I think I’m going to raise meat birds this spring.
- I’ve been tempted by photos and catalogues offering little chicks once too often. You’re getting those catalogues in the mailbox and photos in your news feed, too, aren’t you? Doesn’t it make you think of spring and new life and the sound of little “peeps”?
- I’ve raised turkeys from poults—my reading and conferring with other meat bird growers indicate to me that raising meat chickens is similar. They eat a lot, grow quickly, drink lots of water and don’t do much else. Well, except get rid of the food and water.
- My family and I prefer to know where the meat on our plate comes from—we like to know the farmers. And, we like chicken. Why not become the farmers that raise the chicken that ends up on our table?
- I have room to raise the little birds, shelter for older birds and time to accomplish the project before raising turkeys for Thanksgiving again. Chicks begin their stay here on our little homestead in a cardboard encircled brooder pen, under a heat lamp in our garage. If I order these chicks to arrive toward the end of April, they will be able to go into the chicken tractor by the end of May, or even a little before. The chicken tractor isn’t huge, but it will hold a dozen birds, especially since it is easily moved on a daily basis. It can be tarped off on rainy days and cool nights. And as for time—meat birds are ready to be dispatched in about 8 weeks. Little turkeys won’t be coming here until late summer.
So, now that I am quite sure I have the knowledge, references and experience to tackle the project; the logistics of time and place worked out –what’s next?
- Deciding what breed to raise: for this first time raising chickens for meat, I’m going to order the Cornish-Rock cross birds that are bred specifically for meat. Over the years, birds I’ve raised for layers have been “dual-purpose”, and so roosters have been automatically named “Stew” and sent to the freezer. Cornish Cross grow quickly, do not develop personalities and will not be named. Read more about choosing this breed in THIS ARTICLE from Mother Earth News.
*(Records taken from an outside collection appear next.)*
Calculated properties

| Formula | Symmetry | System | Method | Result |
|---|---|---|---|---|
| Sr2IrGa | R3m | - | r2SCAN+rVV10 | zz component of the Ga electric-field-gradient tensor in its principal axis system 11.7 ×10²¹ V/m²; η of the EFG at Ga 0.00; magnitude of the Ga quadrupole coupling constant 48.2 MHz; Ga NQR frequency ν_NQR (highest line) 24.1 MHz |
| LuFe2B2 | I4/mmm | - | r²SCAN | interband contribution to ε2 at 0.5 eV 32; interband contribution to ε2 at 0.75 eV 36; interband contribution to ε2 at 1 eV 32; interband contribution to ε2 at 1.25 eV 27; interband contribution to ε2 at 1.5 eV 25; interband contribution to ε2 at 2 eV 23 |
| C14H14CdN2O5 | P-1 | - | r2SCAN+rVV10 | effective mass of electrons 6.90 mₑ |
| Sc4Ru3Cu | P4/mmm | - | r²SCAN | DOS at the Fermi level 0.47 per eV per atom |
| YPTeSe3 | P-1 | - | r2SCAN+rVV10 | zz component of the Y electric-field-gradient tensor in its principal axis system -4.16 ×10²¹ V/m²; η of the EFG at Y 0.76; zz component of the P electric-field-gradient tensor in its principal axis system -1.30 ×10²¹ V/m²; η of the EFG at P 0.28; zz component of the Te electric-field-gradient tensor in its principal axis system 69.7 ×10²¹ V/m²; η of the EFG at Te 0.07 |
| ZrNiIrIn | F-43m | - | r²SCAN | opaque-surface solar absorptance α_sol 48 %; light transmittance τv of a 10 nm layer 30 %; average imaginary part of the interband relative permittivity (800–2500 nm) 50 |
| LiPaN2 | I41/amd | - | r²SCAN | electron eff. mass (ab plane) 3.4 mₑ; electron effective mass me* along the c direction 14 mₑ |
| Yb2Pd2Cd | P4/mbm | - | r²SCAN | shear modulus G 28.6 GPa; Young's modulus 75.8 GPa; Poisson coefficient 0.33; calculated density 10.3 g/cm^3; incompressibility K 73.2 GPa; universal anisotropy 0.61 |
| YIrPtGe2 | P4/nmm | - | r²SCAN | interband contribution to ε2 at 0.5 eV 33; interband contribution to ε2 at 0.75 eV 34; interband contribution to ε2 at 1 eV 29; interband contribution to ε2 at 1.25 eV 23; interband contribution to ε2 at 1.5 eV 20; interband contribution to ε2 at 2 eV 16 |
| Ca2Pd7In12 | P-6 | - | r²SCAN | mean Bader basin volume V_Bader of Ca 15.7 Å³; mean Bader basin volume V_Bader of Pd 22.9 Å³; mean Bader basin volume V_Bader of In 21.1 Å³ |
| Rh3Zn2Sn | P4/mmm | - | r²SCAN | bulk modulus B 188 GPa |
| La2AgAu3Ge4 | P-4m2 | - | r²SCAN | DOS at the Fermi level (SOC included) 0.29 per eV per atom |
| ZrMnCoP2 | I-4m2 | - | r²SCAN | average net Bader charge per Zr atom 1.71 e; average net Bader charge per Mn atom 0.24 e; average net Bader charge per Co atom -0.13 e; average net Bader charge per P atom -0.91 e |
| copper strontium tin selenide | I222 | - | r2SCAN+rVV10 | closest Cu–Se contact distance 2.31 Å; closest Sn–Se contact distance 2.55 Å; closest Sr–Se contact distance 3.28 Å |
| SrPdGa2Ge | Imm2 | - | r²SCAN | unscreened free-carrier plasma energy ħω_p 4.79 eV; minimum unscreened ħω_p over polarizations 4.63 eV; lowest plasmon energy 13.56 eV; opaque-surface solar absorptance α_sol 45 %; light transmittance τv of a 10 nm layer 22 %; spectral width of the indefinite-permittivity range 0.00 eV |
| HgCdTe2 | Cm | - | HSE06 | calculated band gap 0.72 eV |
| La2RuAuIn | P21/m | - | r²SCAN | unscreened free-carrier plasma energy ħω_p 2.68 eV; minimum unscreened ħω_p over polarizations 2.56 eV; lowest plasmon energy 11.42 eV; Q_LSP (−ε′/ε″) at 633 nm 0.05; opaque-surface solar absorptance α_sol 42 %; light transmittance τv of a 10 nm layer 22 % |
| Y3Pt2Sn4 | C2/m | - | r²SCAN | number of 5p electrons per tin atom in filled states 2.9; occupied Sn 5p band center relative to the Fermi level -3.01 eV |
| CaRh5Sb2 | Immm | 121Sb nuclear gamma resonance (NGR) spectrum | r²SCAN | δIS (Sb, rel. to InSb) 2.33 mm/s; signed quadrupole coupling constant (QCC) of Sb -5.49 mm/s; zz component of the Sb electric-field-gradient tensor in its principal axis system 12.5 ×10²¹ V/m²; η of the EFG at Sb 0.65 |
| AuSnGeTe3 | P21/m | - | HSE06 | calculated band gap with SOC 0.00 eV |
| InHF | C2/m | - | r2SCAN+rVV10 | magnitude of the H quadrupole coupling constant 0.214 MHz; H NQR frequency ν_NQR (highest line) 0.160 MHz; zz component of the F electric-field-gradient tensor in its principal axis system -4.27 ×10²¹ V/m²; η of the EFG at F 0.68 |
| Y3MnIn3Ge2 | P-62m | - | r²SCAN | zz component of the In electric-field-gradient tensor in its principal axis system -11.5 ×10²¹ V/m²; η of the EFG at In 0.24; magnitude of the In quadrupole coupling constant 214 MHz; In NQR frequency ν_NQR (highest line) 35.5 MHz; zz component of the Ge electric-field-gradient tensor in its principal axis system -9.73 ×10²¹ V/m²; η of the EFG at Ge 0.00 |
| ilmenite-type potassium metaantimonate | - | - | r²SCAN | stiffness coefficient c15 9.5 GPa |
| BaAu3As | I4mm | - | r²SCAN | number of 4p electrons per arsenic atom in filled states 4.0; occupied As 4p band center relative to the Fermi level -3.80 eV |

First-principles data

* InGa3Se4 in Cm, sheet, 2 layers: r2SCAN+D3(BJ) (remark: doubtful) ionization energy 5.89 eV
* Ca2Cu2AsSb in P-6m2, (11-20) face, d_slab = 6.4 Å: r2SCAN conduction band minimum below the vacuum level 3.66 eV
* HfTa4Ti3Si4 in Amm2: BEEF-vdW cell volume per atom 16.2 Å3/atom
* RhGaSe3 in P21/m, two-dimensional crystal, 2 monolayers: r2SCAN+D3(BJ) ionization energy 5.74 eV
* Mn2As in F-43m, (110) face, d_slab = 3.9 Å: HISS mean density of states in a window of roughly ±0.2 eV centred on EF 0.209 states/eV per atom, near-EF spin polarization -38.20 %, largest local spin magnetic moment μ_spin 4.171 μ_B
* ZnSnF6 in R-3, (10-10) face, d_slab = 6.0 Å: BEEF-vdW ionization energy 9.02 eV
* MgCd2SSe2 in Cmc21, (010) face, d_slab = 3.6 Å: HISS conduction band minimum below the vacuum level 3.13 eV
* Zr3TiN4H4 in I4mm: MS0 (remark: doubtful: it includes the strain energy of another functional's geometry) energy relative to the composition-weighted average of ZrNH and TiNH in their P4/nmm forms 13.16 meV/atom
* Ti2Pd9Ge in P4/mmm, neutral Ge-on-Ti antisite, 48-atom cell, from the pure elements: PET-OMat-S (machine-learned potential) energy of formation 0.82 eV
* hexagonal ZrPt3, (0001) face, d_slab = 16.2 Å: SG4 (remark: doubtful: it includes the strain energy of another functional's geometry) E_surf 2.20 J/m^2
* Ti3Mo2Pt in P4/mmm, neutral hydrogen interstitial, supercell of 24 atoms: r2SCAN+D3(BJ)-ATM mean density of states in a window of roughly ±0.4 eV centred on EF 0.856 states/eV per atom
* Ta3Cu in Pm-3n, neutral Ta-on-Cu antisite, 32-atom cell: PBEsol mean density of states in a window of roughly ±0.4 eV centred on EF 0.983 states/eV per atom
* H2ZnSO5 in C2/c, neutral zinc-on-sulfur antisite, 36-atom host supercell, chemical potentials taken from the elemental phases: PET-OMat-S+D3(BJ) (machine-learned potential) energy of formation 9.40 eV
* Ti4GaC3 MAX phase, substitutional nitrogen on the carbon site (site 2 of 2), 16.7% N-doped: vdW-DF2 mean density of states in a window of roughly ±0.4 eV centred on EF 0.339 states/eV per atom
* Lu3In5 in Cmmm: r2SCAN cell volume per atom 24.2 Å3/atom
* Ga2Se2Te in I41md: DD-PBE0 theoretical VBM–CBM gap 2.61 eV
* V4Fe3Co in P4/mmm: r2SCAN (remark: doubtful) mean density of states in a window of roughly ±0.4 eV centred on EF 0.889 states/eV per atom, near-EF spin polarization 38.80 %, largest local spin magnetic moment μ_spin 2.337 μ_B
* Hf5Co2Au in I4/mcm, Cu substituting for Au, 1 in 4: MACE-MPA-0 (machine-learned potential) substitutional energy 1.06 eV
* RaAg2SiSe4 in I222: HSE06 theoretical lowest direct bandgap 1.769 eV
* Ti6TaAlC4 in P-6m2, neutral carbon-site vacancy (site 2 of 2), 48-atom host supercell, chemical potentials taken from the elemental phases: HSE06 (remark: doubtful: it includes the strain energy of another functional's geometry) energy of formation 2.25 eV
* Ta3RhPt2 in P4/mmm: PBEsol+DMFT largest persistent d-electron local moment in the paramagnet 0.055 μ_B, largest instantaneous d-electron local moment 1.263 μ_B, quasiparticle mass enhancement 1.011
* BaMnCO3F2 in P63/m, substitutional hydrogen on the oxygen site, 1 in every 18 substituted: HSE06 theoretical max. energy gap near EF 2.770 eV, theoretical energy gap between occupied and unoccupied states 2.387 eV, M_tot per cell 31 μ_B, largest local spin magnetic moment μ_spin 4.371 μ_B
* SrNiSi2 in R3m, (11-20) face, d_slab = 3.9 Å: HSE03 (remark: doubtful: it includes the strain energy of another functional's geometry) E_surf 0.96 J/m^2
* Y5GeTe4, (001) film, about 9 Å thick, with Lu for the outermost Y: HSE06 mean density of states in a window of roughly ±0.2 eV centred on EF 0.356 states/eV per atom
* La8As3P3N in R-3m, substitutional oxygen on the phosphorus site, 1 in every 6 substituted: PBEsol substitutional energy -1.92 eV
* LaIrGe in P63/mmc: PBEsol mean density of states in a window of roughly ±0.4 eV centred on EF 0.799 states/eV per atom
* Y6CSe3S2 in C2/m: OFR2 mean density of states in a window of roughly ±0.4 eV centred on EF 0.359 states/eV per atom
* In2Ga3AlAs6 in P2, neutral arsenic-site vacancy (next to 2 Ga and 2 In), 24-atom host supercell, chemical potentials taken from the elemental phases: PBEsol (remark: doubtful: it relaxed to a cell whose proportions differ from the given one's by over 8%) energy of formation 2.50 eV
* BaNiCu2 in R-3m, (11-20) face, d_slab = 4.2 Å: r2SCAN theoretical VBM–CBM gap 0.00 eV
* Y3AuAl3Ge2 in P31m, Hf substituting for Y, 1 in 9: optB88-vdW (remark: doubtful: it includes the strain energy of another functional's geometry) substitutional energy 1.29 eV
* PtCu2 in P-3m1, (11-20) face, d_slab = 8.0 Å: r2SCAN+SOC theoretical VBM–CBM gap 0.00 eV
* Zr3Co2Cu3 in P31m, neutral carbon interstitial, 24-atom host supercell, chemical potentials taken from the elemental phases: rev-vdW-DF2 (remark: doubtful: it includes the strain energy of another functional's geometry) energy of formation 0.48 eV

Computed values

GeSi$_2$N$_4$ (space group Cc), neutral point defect V$_\text{Ge}$, 28-atom cell, from the pure elements / DFT-r2SCAN (remark: doubtful: it includes the strain energy of another functional's geometry) / formation energy E$_f$: 8.20 eV
indium telluride (In$_4$Te$_3$) (space group R$\bar{3}$m), neutral point defect V$_\text{In}$ (next to 6 Te), 28-atom cell / DFT-PBEsol / N(E) within ~0.4 eV of E$_F$: 0.407 states/eV per atom
SnGeSeTe (space group Cm) / PET-OMat-S (machine-learned potential) / formation energy from the elements: -0.24 eV/atom
Zr$_2$Mo$_2$C$_3$Si (space group P6$_3$mc), point defect Al$_\text{Si}$, 25% Al / DFT-r2SCAN / N(E) within ~0.4 eV of E$_F$: 0.348 states/eV per atom
Ag-Cu compound AgCu (space group P3m1), (11$\bar{2}$0)-oriented surface, 4.1 Å film / DFT (LDA) / N(E) within ~0.2 eV of E$_F$: 0.282 states/eV per atom
Ti-Rh-Co-Al compound TiRhCoAl (space group P4mm) / DFT-PBE (remark: doubtful: it includes the strain energy of another functional's geometry) / formation energy from the elements: -0.71 eV/atom
ordered AlP$_{0.8}$As$_{0.2}$ (space group I$\bar{4}$) / DFT-PBE / mean atomic volume: 21.4 Å3/atom
potassium sulfide (K$_2$S) (space group Fm$\bar{3}$m), (111)-oriented surface, 4.2 Å film / DFT-r2SCAN / EA: 0.89 eV
Mg$_6$SiSnGe (space group Imm2) / DFT-PBE (remark: doubtful: it includes the strain energy of another functional's geometry) / excess enthalpy over a mechanical mixture of Immm Mg$_6$SiGe$_2$ and Immm Mg$_6$SiSn$_2$: 6.165 meV/atom
t-ZrO$_2$ (100), 3.6 Å film / WC (remark: doubtful: it includes the strain energy of another functional's geometry) / surface energy: 0.99 J m⁻² [observed: ZrO2 (tetragonal, P42/nmc): mean surface energy 0.9 J/m² (powder, nanostructure, surface enthalpy, nanocrystalline, area from XRD crystallite size, oxide melt solution calorimetry)]
tantalum oxide (Ta$_2$O$_5$) (space group Cmmm), (010)-oriented surface, 6.5 Å film / DFT-PBEsol / ionization potential (IP): 5.65 eV
sodium rhenium bromide (Na$_2$ReBr$_6$), 2D sheet / DFT-PBE / ionization potential (IP): 6.25 eV
orthorhombic BaCl$_2$, neutral point defect V$_\text{Cl}$ (12-fold site), 24-atom cell, Ba-rich / DFT-PBE / formation energy E$_f$: 0.36 eV
3R-WS2 (space group R3m), Se substituting for S (site 1 of 2), 1 in 24 / r2SCAN+rVV10+SOC (remark: doubtful: it includes the strain energy of another functional's geometry) / substitution energy: 0.58 eV
Na$_4$CaCS (space group P$\bar{6}$m2), neutral point defect V$_\text{Ca}$, 28-atom cell, from the pure elements / PET-MAD-S 1.6 (machine-learned potential) / formation energy E$_f$: 1.11 eV
tantalum tungsten sulfide (Ta$_2$WS$_6$) (space group Cm) / MS2 / N(E) within ~0.2 eV of E$_F$: 0.521 states/eV per atom
PtSeTe (010) (space group Cm), 3.9 Å film / rev-vdW-DF2 / electron work function: 4.57 eV
Co$_2$Ni$_2$HfZrSi$_4$ (space group C222) / MACE-MPA-0 (machine-learned potential) / polycrystalline shear wave velocity: 3.455 km s⁻¹ / Θ$_D$ (elastic): 480.1 K
Pb$_4$S$_2$SeTe (space group R3m), point defect Br$_\text{Se}$, 1 in 4 / DFT-PBE / a-axis length: 4.398 Å / c-axis lattice parameter: 43.12 Å / doped-site bond distance d$_{avg}$, averaged over the 6 nearest neighbours: 3.246 Å / change in cell volume per atom: 1.096 %
sodium tin nitride (NaSnN) (space group P6$_3$mc), (11$\bar{2}$0)-oriented surface, 10.0 Å film / DFT (LDA) (remark: doubtful: it includes the strain energy of another functional's geometry) / surface energy: 0.93 J m⁻²
Ta-Re compound TaRe (space group Cmmm), (100)-oriented surface, 6.3 Å film / r2SCAN+SOC (remark: doubtful: it includes the strain energy of another functional's geometry) / surface energy: 3.71 J m⁻²
molybdenum selenide (MoSe$_2$), vanadium substituting for Mo in a sheet, 25% V / DFT-PBEsol (remark: doubtful: the moment doesn't fit the electron count, so bands are partly filled on this k-mesh) / total magnetic moment per cell: 0.520 μ_B / largest local magnetic moment (spin contribution): 0.246 μ_B
tungsten vanadium sulfide (W$_3$VS$_8$) (space group Pmm2) / PBE+D3(BJ) / N(E) within ~0.4 eV of E$_F$: 0.235 states/eV per atom
PdTeSe (space group C2/m) / RPBE (remark: doubtful: it includes the strain energy of another functional's geometry) / formation energy from the elements: -0.23 eV/atom
antifluorite Mg$_2$Si (110), 11.2 Å film / DFT-PBE / computed E$_g$: 0.25 eV [observed: bulk Mg2Si (cubic, Fm-3m): band gap 0.77 eV]
B20 NiSi (space group P213) / DFT-r2SCAN / N(E) within ~0.2 eV of E$_F$: 0.308 states/eV per atom
Mo-Ag compound MoAg (space group P2$_1$/m), point defect W$_\text{Mo}$, 1 in 16 / DFT-PBEsol / a-axis length: 2.700 Å / unit-cell edge length b: 4.087 Å / c-axis lattice parameter: 5.817 Å / doped-site bond distance d$_{avg}$, averaged over the 12 nearest neighbours: 2.835 Å / change in cell volume per atom: 0.038 %
L12 YPt$_3$ (space group Pm$\bar{3}$m) / DFT-PBE (remark: doubtful) / N(E) within ~0.4 eV of E$_F$: 0.609 states/eV per atom
SnWO4 (space group I41md), neutral W vacancy, 24-atom cell / DFT-r2SCAN / mean radial displacement of the defect's first coordination shell (positive outward): 0.256 Å / maximum atomic displacement in the host lattice: 0.453 Å
ordered Si$_{0.5}$Ge$_{2.5}$N$_4$ (space group Pm), neutral point defect V$_\text{Ge}$ (site 4 of 5), 28-atom cell / DFT-PBEsol (remark: doubtful) / largest local magnetic moment (spin contribution): 0.620 μ_B
nickel germanide (Ni$_2$Ge) (space group P6$_3$/mmc), (11$\bar{2}$0)-oriented surface, 6.0 Å film / revPBE / computed E$_g$: 0.00 eV
Li-Zr-Nb-Cu compound LiZrNbCu (space group Pmm2), neutral point defect Zr$_\text{Li}$ (next to 2 Cu, 2 Li, 6 Nb and 1 Zr), 32-atom cell / DFT-r2SCAN / N(E) within ~0.4 eV of E$_F$: 0.801 states/eV per atom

{"compound": "HfTi2VO8", "space_group": "Cmm2", "system": "gallium substitutional on titanium (site 2 of 2), 1 in 4", "method": "r²SCAN", "substitution energy [eV]": 3.94}
{"compound": "SnSi5Ge6", "space_group": "Pm", "system": "neutral oxygen at an interstitial site, 24-atom cell", "method": "HSEsol", "calculated widest gap near the Fermi level [eV]": 0.552, "calculated gap between filled and empty levels [eV]": 0.552}
{"compound": "TiMoS4", "space_group": "P-6m2", "system": "neutral molybdenum antisite on the sulfur site (next to 3 Mo), 24-atom cell, from the pure elements", "method": "PET-OMat-S (machine-learned potential)", "remark": "doubtful: it includes the strain energy of another functional's geometry", "defect formation energy [eV]": 3.23}
{"compound": "TaTiCN", "space_group": "P4/mmm", "system": "neutral Ti vacancy, 32-atom cell", "method": "AM05", "density of states within about 0.4 eV of the Fermi level [states/eV per atom]": 0.325}
{"compound": "Ti3SnS8", "space_group": "P-3m1", "method": "PBE+D3(BJ)", "energy of formation [eV per atom]": -1.15}
{"compound": "InAl2GaO6", "space_group": "R3", "method": "GGA-PBE", "remark": "doubtful: it includes the strain energy of another functional's geometry", "energy of mixing from InAl3O6 and InGa3O6 in the R3 structure [meV/atom]": 12.93}
{"compound": "TaNb5N6", "space_group": "P-62m", "method": "MACE-MPA-0 (machine-learned potential)", "lowest optical phonon at the zone centre (negative if imaginary) [cm⁻¹]": 163.7}
{"compound": "In4GaP5", "space_group": "R3m", "method": "GGA-PBE", "mean electron mass [electron masses]": 0.05}
{"compound": "BiTeCl (bismuth tellurium chloride)", "space_group": "P6_3mc", "system": "freestanding sheet, 1 layer", "method": "r2SCAN+D3(BJ)", "remark": "doubtful", "electron affinity [eV]": 4.89}
{"compound": "SrB6 (strontium boride)", "space_group": "Pm-3m", "system": "neutral vacant strontium site, 56-atom cell, B-rich", "method": "r²SCAN", "remark": "doubtful", "defect formation energy [eV]": 2.14}
{"compound": "V2TaAsS6", "space_group": "Cm", "system": "sheet, 1 layer", "method": "rev-vdW-DF2", "calculated smallest direct gap [eV]": 0.315}
{"compound": "HfTiO4", "space_group": "C2/m", "method": "WC", "calculated band gap [eV]": 3.36, "measured": "HfTiO4 (orthorhombic, Pbcn): optical gap = 3.42 eV (nanostructure, nanocrystalline sputtered film, allowed indirect transition, optical transmission)"}
{"compound": "TiVSi4", "space_group": "F222", "method": "GGA-PBEsol", "volume [Å³ per atom]": 13.1}
{"compound": "α-niobium hemicarbide", "space_group": "Pnma", "system": "neutral boron at an interstitial site, 24-atom cell", "method": "GGA-PBEsol", "density of states within about 0.4 eV of the Fermi level [states/eV per atom]": 0.407}
{"compound": "Au3Cu", "space_group": "Pm-3m", "system": "(111) surface, 9.2 Å film", "method": "GGA-PBEsol", "density of states within about 0.2 eV of the Fermi level [states/eV per atom]": 0.233}
{"compound": "TaNbC", "space_group": "P3m1", "system": "(11-20) surface, 7.8 Å film", "method": "GGA-PBE", "density of states within about 0.2 eV of the Fermi level [states/eV per atom]": 0.632}
{"compound": "beta-mercury(II) sulfide", "space_group": "F-43m", "system": "lithium substitutional on mercury, 1 in 16", "method": "r²SCAN", "remark": "doubtful", "substitution energy [eV]": -1.39}
{"compound": "tetragonal ferrous telluride", "system": "freestanding sheet, 1 layer", "method": "rev-vdW-DF2", "mean distance to the nearest neighbour [Å]": 2.550, "height between the outermost atoms [Å]": 3.689, "lattice constant a [Å]": 3.579}
{"compound": "Ti2N2ClBr", "space_group": "Pmm2", "system": "freestanding sheet, 1 layer", "method": "PBE+D3(BJ)", "hole mass (harmonic mean over directions) [m_e]": 0.200}
{"compound": "CdSnP2 (cadmium tin diphosphide)", "space_group": "R3m", "method": "GGA-PBE", "density of states within about 0.2 eV of the Fermi level [states/eV per atom]": 0.143}
{"compound": "CaCN2 (calcium carbodiimide)", "space_group": "R-3m", "system": "neutral carbon antisite on the nitrogen site, 32-atom cell", "method": "GGA-PBE", "calculated widest gap near the Fermi level [eV]": 3.018, "calculated gap between filled and empty levels [eV]": 0.000}
{"compound": "GeSb2Se4", "space_group": "R3m", "method": "AM05", "calculated smallest direct gap [eV]": 0.290}
{"compound": "chalcopyrite zinc silicon diphosphide", "method": "GGA-PBE", "energy of formation [eV per atom]": -0.33, "measured": "formation enthalpy = -123.9 kJ/mol"}
{"compound": "Y3ThN4", "space_group": "Pm-3m", "method": "r²SCAN", "energy of formation [eV per atom]": -1.91}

- Process them myself or send them out—ok, here it comes. I am not, nor can I be, an entirely self-sufficient homesteader. I have butchered chickens. Yes, I have—I’ve done it all from holding feed the night before, to boiling water in the morning and cutting up later in the day. I will not be butchering these birds. I will need to find a reputable local butcher before I order the birds.
- Feed. The layer hens receive organic feed pellets, along with their diet of greens and summertime yard gleanings. The turkeys received organic feed, too. These meat birds will, as well. My thoughts on this are—if I’m going to put the time into raising the birds because I want healthy birds—they are going to receive the best feed I can find. One big lesson we learned while raising turkeys was to find more than one store in the area that sells organic feed. We will start by feeding them starter, switch to grower and then end up with grower/finisher—with maybe some scratch or corn thrown in at the end.
Shelter, feed, plenty of water. What did I forget?